DIRECTIONS FOR THIS TASK = Give back, word for word, the lines in the listing below from the one holding "Compound & Symmetry" down to the one holding "GeSb$_2$Te$_4$ & Cm", both ends included.

EXERCISE INPUT =

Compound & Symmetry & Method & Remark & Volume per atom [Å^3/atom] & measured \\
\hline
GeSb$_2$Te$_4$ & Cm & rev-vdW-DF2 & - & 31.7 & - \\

...

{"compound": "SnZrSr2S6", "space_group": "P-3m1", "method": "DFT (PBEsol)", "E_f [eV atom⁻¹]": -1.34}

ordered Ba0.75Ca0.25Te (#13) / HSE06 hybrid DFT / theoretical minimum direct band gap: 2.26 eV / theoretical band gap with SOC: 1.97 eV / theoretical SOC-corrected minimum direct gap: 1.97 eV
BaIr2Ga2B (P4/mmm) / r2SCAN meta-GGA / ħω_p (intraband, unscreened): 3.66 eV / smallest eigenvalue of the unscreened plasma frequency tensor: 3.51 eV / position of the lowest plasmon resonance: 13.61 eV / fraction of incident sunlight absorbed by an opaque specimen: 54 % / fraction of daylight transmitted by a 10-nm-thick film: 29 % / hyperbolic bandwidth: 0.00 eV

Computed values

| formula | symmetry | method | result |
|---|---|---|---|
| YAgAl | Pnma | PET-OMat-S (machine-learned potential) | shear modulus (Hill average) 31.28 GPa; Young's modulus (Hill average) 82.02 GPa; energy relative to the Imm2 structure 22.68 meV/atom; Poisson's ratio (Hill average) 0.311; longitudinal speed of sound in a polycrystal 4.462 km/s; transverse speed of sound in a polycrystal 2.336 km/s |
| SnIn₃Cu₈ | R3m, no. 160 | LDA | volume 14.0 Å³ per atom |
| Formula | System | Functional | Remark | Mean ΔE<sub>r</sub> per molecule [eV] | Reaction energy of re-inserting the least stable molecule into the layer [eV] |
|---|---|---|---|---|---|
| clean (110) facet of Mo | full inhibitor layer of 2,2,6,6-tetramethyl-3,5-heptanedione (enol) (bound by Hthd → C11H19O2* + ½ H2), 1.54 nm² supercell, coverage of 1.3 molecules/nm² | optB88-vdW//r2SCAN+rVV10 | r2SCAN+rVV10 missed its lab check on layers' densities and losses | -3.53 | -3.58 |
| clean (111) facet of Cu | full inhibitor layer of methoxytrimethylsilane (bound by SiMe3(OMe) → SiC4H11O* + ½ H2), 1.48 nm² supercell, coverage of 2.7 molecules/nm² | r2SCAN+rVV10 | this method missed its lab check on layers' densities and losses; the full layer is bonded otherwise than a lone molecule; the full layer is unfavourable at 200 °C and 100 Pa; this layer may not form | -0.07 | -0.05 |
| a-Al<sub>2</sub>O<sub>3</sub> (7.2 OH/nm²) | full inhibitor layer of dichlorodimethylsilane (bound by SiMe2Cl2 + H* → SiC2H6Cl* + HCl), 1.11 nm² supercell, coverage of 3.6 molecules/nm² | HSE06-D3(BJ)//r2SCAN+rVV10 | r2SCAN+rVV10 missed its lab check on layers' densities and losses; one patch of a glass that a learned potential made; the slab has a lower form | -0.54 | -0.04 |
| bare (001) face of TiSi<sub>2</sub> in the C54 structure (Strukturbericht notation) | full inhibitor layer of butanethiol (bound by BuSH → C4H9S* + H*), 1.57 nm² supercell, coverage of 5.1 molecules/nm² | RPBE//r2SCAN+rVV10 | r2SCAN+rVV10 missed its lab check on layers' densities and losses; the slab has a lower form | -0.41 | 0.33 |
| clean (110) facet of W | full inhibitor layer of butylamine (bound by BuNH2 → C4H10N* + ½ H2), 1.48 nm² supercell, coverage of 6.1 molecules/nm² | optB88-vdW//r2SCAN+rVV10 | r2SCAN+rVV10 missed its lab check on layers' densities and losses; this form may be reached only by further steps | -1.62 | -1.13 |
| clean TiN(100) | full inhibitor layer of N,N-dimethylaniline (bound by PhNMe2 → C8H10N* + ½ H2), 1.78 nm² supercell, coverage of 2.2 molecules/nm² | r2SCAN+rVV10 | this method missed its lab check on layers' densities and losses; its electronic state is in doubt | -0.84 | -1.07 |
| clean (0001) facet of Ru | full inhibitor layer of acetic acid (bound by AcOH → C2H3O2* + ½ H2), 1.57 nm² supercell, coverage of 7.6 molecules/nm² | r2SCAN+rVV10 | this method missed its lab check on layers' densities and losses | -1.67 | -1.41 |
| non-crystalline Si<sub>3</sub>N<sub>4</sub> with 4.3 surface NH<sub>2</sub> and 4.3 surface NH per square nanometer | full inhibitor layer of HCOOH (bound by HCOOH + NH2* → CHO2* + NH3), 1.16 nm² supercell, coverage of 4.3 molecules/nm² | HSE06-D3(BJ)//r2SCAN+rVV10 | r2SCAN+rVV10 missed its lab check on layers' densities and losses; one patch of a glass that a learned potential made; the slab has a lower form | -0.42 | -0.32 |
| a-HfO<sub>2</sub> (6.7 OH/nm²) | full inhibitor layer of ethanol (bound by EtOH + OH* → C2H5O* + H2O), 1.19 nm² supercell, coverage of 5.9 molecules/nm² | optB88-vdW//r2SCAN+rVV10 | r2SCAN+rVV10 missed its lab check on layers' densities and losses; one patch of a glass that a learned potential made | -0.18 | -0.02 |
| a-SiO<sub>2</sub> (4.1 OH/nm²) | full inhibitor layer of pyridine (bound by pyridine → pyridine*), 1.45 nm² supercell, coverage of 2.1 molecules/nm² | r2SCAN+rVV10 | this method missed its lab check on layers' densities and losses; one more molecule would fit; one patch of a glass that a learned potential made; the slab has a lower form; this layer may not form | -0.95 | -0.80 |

---

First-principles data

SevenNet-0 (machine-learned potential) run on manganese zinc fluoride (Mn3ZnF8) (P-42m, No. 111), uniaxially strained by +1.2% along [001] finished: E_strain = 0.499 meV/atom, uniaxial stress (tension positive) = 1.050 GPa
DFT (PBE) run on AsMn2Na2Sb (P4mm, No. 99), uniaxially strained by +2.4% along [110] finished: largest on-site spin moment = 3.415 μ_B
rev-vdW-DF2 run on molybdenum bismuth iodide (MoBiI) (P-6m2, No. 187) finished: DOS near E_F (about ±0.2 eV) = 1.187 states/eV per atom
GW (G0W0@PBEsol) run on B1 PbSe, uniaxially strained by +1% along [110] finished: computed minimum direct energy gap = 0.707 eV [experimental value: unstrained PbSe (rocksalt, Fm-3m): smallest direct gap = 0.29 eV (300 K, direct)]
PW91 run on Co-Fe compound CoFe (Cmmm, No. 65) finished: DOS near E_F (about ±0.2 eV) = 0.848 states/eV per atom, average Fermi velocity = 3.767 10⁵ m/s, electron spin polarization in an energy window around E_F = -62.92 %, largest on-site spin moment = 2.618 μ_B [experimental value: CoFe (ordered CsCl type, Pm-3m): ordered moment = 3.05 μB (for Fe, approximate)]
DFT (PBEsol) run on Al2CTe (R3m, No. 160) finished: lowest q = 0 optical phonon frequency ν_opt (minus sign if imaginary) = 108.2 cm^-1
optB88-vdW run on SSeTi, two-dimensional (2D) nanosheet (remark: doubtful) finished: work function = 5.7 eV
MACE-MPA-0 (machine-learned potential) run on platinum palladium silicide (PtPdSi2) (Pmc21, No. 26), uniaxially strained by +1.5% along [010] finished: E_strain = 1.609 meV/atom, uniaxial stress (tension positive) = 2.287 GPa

RESULT OF THIS TASK =
Compound & Symmetry & Method & Remark & Volume per atom [Å^3/atom] & measured \\
\hline
GeSb$_2$Te$_4$ & Cm & rev-vdW-DF2 & - & 31.7 & - \\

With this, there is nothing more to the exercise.